Task details: Reproduce the records below word for word.

Dataset entries:

{"formula": "rhombohedral SrNbO3", "sg": "R-3c", "case": "(11-20) facet, d_slab = 11.4 Å", "xc": "DFT (PBEsol)", "γ_surf [J m⁻²]": 1.39}
{"formula": "wurtz-kesterite Li2ZnSnS4", "case": "Au on the Zn site, 12.5% Au doping", "xc": "hybrid DFT (HSE06)", "a-axis length [Å]": 6.410, "unit-cell edge length b [Å]": 6.785, "unit-cell parameter c [Å]": 10.27, "⟨d⟩ from the doped site to its 4 NNs [Å]": 2.485, "change in average atomic volume [%]": 0.452}
{"formula": "YAuSi", "sg": "Pnma", "xc": "DFT (PBEsol)", "K0 [GPa]": 113}
{"formula": "GeSi2", "sg": "I41/amd", "case": "(100) surface, 7.8 Å film, hydrogen-capped", "xc": "hybrid DFT (HSE06)", "nucleus-to-nucleus film thickness excluding hydrogen atoms [Å]": 5.834, "closest contact distance among atoms other than hydrogen [Å]": 2.344}
{"formula": "Sc8P3S4O", "sg": "R-3m", "case": "As substituting for P, 1 in 6", "xc": "DFT (PBEsol)", "energy of substitution [eV]": 0.59}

Response below:
{"formula": "rhombohedral SrNbO3", "sg": "R-3c", "case": "(11-20) facet, d_slab = 11.4 Å", "xc": "DFT (PBEsol)", "γ_surf [J m⁻²]": 1.39}
{"formula": "wurtz-kesterite Li2ZnSnS4", "case": "Au on the Zn site, 12.5% Au doping", "xc": "hybrid DFT (HSE06)", "a-axis length [Å]": 6.410, "unit-cell edge length b [Å]": 6.785, "unit-cell parameter c [Å]": 10.27, "⟨d⟩ from the doped site to its 4 NNs [Å]": 2.485, "change in average atomic volume [%]": 0.452}
{"formula": "YAuSi", "sg": "Pnma", "xc": "DFT (PBEsol)", "K0 [GPa]": 113}
{"formula": "GeSi2", "sg": "I41/amd", "case": "(100) surface, 7.8 Å film, hydrogen-capped", "xc": "hybrid DFT (HSE06)", "nucleus-to-nucleus film thickness excluding hydrogen atoms [Å]": 5.834, "closest contact distance among atoms other than hydrogen [Å]": 2.344}
{"formula": "Sc8P3S4O", "sg": "R-3m", "case": "As substituting for P, 1 in 6", "xc": "DFT (PBEsol)", "energy of substitution [eV]": 0.59}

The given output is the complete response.